The Mudcat Café TM
Thread #155721   Message #3665954
Posted By: Howard Jones
04-Oct-14 - 07:29 AM
Thread Name: Poetry exposure versus Folksong
Subject: RE: Poetry exposure versus Folksong
Betsy, you dismissed the poetry programme as poems ready by dreary people, dull pretentious people giving themselves airs. You go on to suggest that people who enjoy poetry are 'wallies', along with those who enjoy ballet and opera. You're perfectly entitled not to enjoy any of these yourself, but your dismissal of those who do, and in particular the offensive language in which you express it, suggests to me that you have a chip on your shoulder. I regret you were offended, but your own language at attitude was offensive.
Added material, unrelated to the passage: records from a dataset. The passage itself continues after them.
# Learned estimates of DFT results for real and hypothetical materials (not first-principles results)

Task: estimate the ML-HSE06 + SOC result for an Al0.6875In0.3125P/InP0.5625As0.4375 heterostructure, pseudomorphic on GaP(001) (remark: this method failed a lab check).
Answer: Ev(first layer) - Ev(second layer) -0.91 eV

Task: estimate the ML-DFT-r2SCAN result for Cs2LiBiF6 in Fm-3m.
Answer: formation energy per atom -2.87 eV per atom

Task: estimate the ML-r2SCAN+rVV10 result for Ag2SiTeSe2 in Imm2.
Answer: shear modulus G 12.2 GPa

Q: What does ML-DD-r2SCANH with spin-orbit coupling give for MnInO4 in C2/m?
A: The estimated E_gap is 2.36 eV.

Q: What does ML-DFT-r2SCAN give for a (51-1) slab of Pd8SbP2 in C2/m?
A: The OH adsorption energy using the regularized-restored SCAN (r²SCAN) functional is 0.02 eV.

Q: What does ML-r2SCAN+rVV10 with HSE06 band edges give for hexagonal Ti(0001)/orthorhombic CaNb2O4(010) (remark: this method failed a lab check)?
A: The Schottky barrier height for electrons is 2.09 eV.

Task: estimate the ML-DFT-r2SCAN result for nickel titanium oxide (NiTiO3) in R3m.
Answer: ion-clamped dielectric constant (r²SCAN) 5.96

Q: What does ML-r2SCAN+rVV10 give for bilayer V2NiSe4 (remark: this method failed a lab check)?
A: The work of separation is 0.375 J m⁻².

Q: What does ML-DFT-r2SCAN give for a (10-1) slab of RuSc4Sb in P21/m?
A: The work function Φ is 3.19 eV.

Task: estimate the ML-HSE06 + SOC result for an Al0.9375In0.0625Sb/Ga0.5In0.5As heterostructure, pseudomorphic on GaAs(001) (remark: this method failed a lab check).
Answer: Ec(second layer) - Ec(first layer) -0.29 eV

Task: estimate the ML-DFT-r2SCAN result for GdEuN10O28 in P2221.
Answer: mh 19.0 mₑ

Task: estimate the ML-HSE06 + SOC result for a Cd0.6875Zn0.3125Te/Mg0.75Zn0.25Te heterostructure, pseudomorphic on CdTe(110) (remark: this method failed a lab check).
Answer: Ev(first layer) - Ev(second layer) 0.51 eV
ML-r2SCAN+rVV10 gives K3NiN3 [P4/mbm] a shear modulus G of 14.8 GPa. ML-DFT-r2SCAN gives ZrAgTeO6 [C2/c] a shear modulus G of 36.0 GPa. ML-DFT-PBEsol predicts that Ga6Zn5Ba5Si6 [P6/mmm] has a shear modulus G of 36.9 GPa. ML-DFT-r2SCAN predicts that Y6Al2BC [Fm-3m] has a shear modulus G of 56 GPa. ML-DFT-r2SCAN gives Cu3GeSe2S2 [C2/c] a shear modulus G of 28.2 GPa. ML-DFT-r2SCAN predicts that La2AuAs [Cmcm] has a shear modulus G of 25.6 GPa. ML-r2SCAN+U gives Mn3Lu2Ge3O12 [Ia-3d] a shear modulus G of 57 GPa. ML-DFT-r2SCAN gives GaPbTi4O2 [Pm] a shear modulus G of 54 GPa. ML-DFT-r2SCAN predicts that Fe2Al3Mn2Sc [Immm] has a shear modulus G of 69 GPa. ML-DFT-r2SCAN gives BiV3Al2MnO13 [R-3] a shear modulus G of 59 GPa. ML-r2SCAN+rVV10 predicts that CoZn4LiO6 [C2/m] has a shear modulus G of 77 GPa. ML-r2SCAN+rVV10 predicts that GaLa2LiO [P4/mmm] has a shear modulus G of 44.2 GPa.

## Be3Si6Ge [P4_32_12, #96]
ML-DFT-r2SCAN results
average electron effective mass: 0.41 m₀

## Ca4Cu4WSe3F4 [P-1, #2]
ML-DFT-r2SCAN results
average electron effective mass: 0.47 m₀

## MnSn2O2Cl2 [C2/m, #12]
ML-r2SCAN+U+rVV10 results
average electron effective mass: 0.54 m₀

## Tl3AsSe3 (thallium arsenic selenide) [R3c, #161]
ML-DFT-r2SCAN results
average electron effective mass: 0.44 m₀

## CsLi2Y2BiSe6 [P2_1/m, #11]
ML-r2SCAN+rVV10 results
average electron effective mass: 0.74 m₀

## Y3TcO8 [P21/c]
ML-DFT-r2SCAN results
average electron effective mass: 3.6 m₀

## CsMnCr2O8 [P-1]
ML-r2SCAN+U results
average electron effective mass: 10.4 m₀

## Ca4Cd2Sn3Ge3As12 [P-1, #2]
ML-DFT-r2SCAN results
average electron effective mass: 0.184 m₀

## Li3OCl (lithium oxychloride) [Pm-3m, #221]
ML-DFT-r2SCAN results
average electron effective mass: 0.53 m₀

## CsLa3Ta8O25 [Pmc2_1, #26]
ML-DFT-r2SCAN results
average electron effective mass: 0.91 m₀

## SrTl2Ni2O8 [P-1]
ML-r2SCAN+U results
average electron effective mass: 1.78 m₀

## SrC4H4O6·H2O [P2_1, #4]
ML-r2SCAN+rVV10 results
average electron effective mass: 5.3 m₀

## ScH2Cl [R-3m, #166]
ML-r2SCAN+rVV10 results
average electron effective mass: 1.12 m₀

## CsLiRuF6 [P312, #149]
ML-DFT-r2SCAN results
average electron effective mass: 41 m₀

## Cs2WO4 (cesium tungstate) [C2/m, #12]
ML-DFT-r2SCAN results
average electron effective mass: 0.58 m₀

## IrLiF6 [P-1, #2]
ML-r2SCAN+U results
average electron effective mass: 29 m₀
# Properties predicted by machine learning for known or invented materials (not simulated directly)

Q: What does ML-r²SCAN with HSE06 band edges give for substitutional Ni on the Zn site (Ni_{Zn}) in Sr2ZnN2 (I4/mmm) (in the growth that favours it most) (remark: further charges may be stable)?
A: The formation energy for EF in the middle of the band gap is 0.90 eV.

All art forms have similar aims: to generate emotions, to educate, to make you think differently, to entertain, among others. They do these in different ways, and some people are more receptive to different forms. People engage with poetry in much the same way and for the same reasons as they do with music, or any other art form.

You say you are puzzled why anyone would pay to go to a poetry reading. They do so for the same reason people pay to go to a concert. Hearing poetry read aloud is a different experience from reading it off a page, and hearing other people's interpretation may give you a different insight into a poem, just as different singers interpret songs differently.

To turn to your original point, there is nowhere near enough folk music (or poetry) on the radio, however the BBC regularly broadcasts an hour of folk a week compared with half an hour (repeated, like most Radio 4 programmes) of poetry. In terms of exposure, of the two folk music is doing rather better.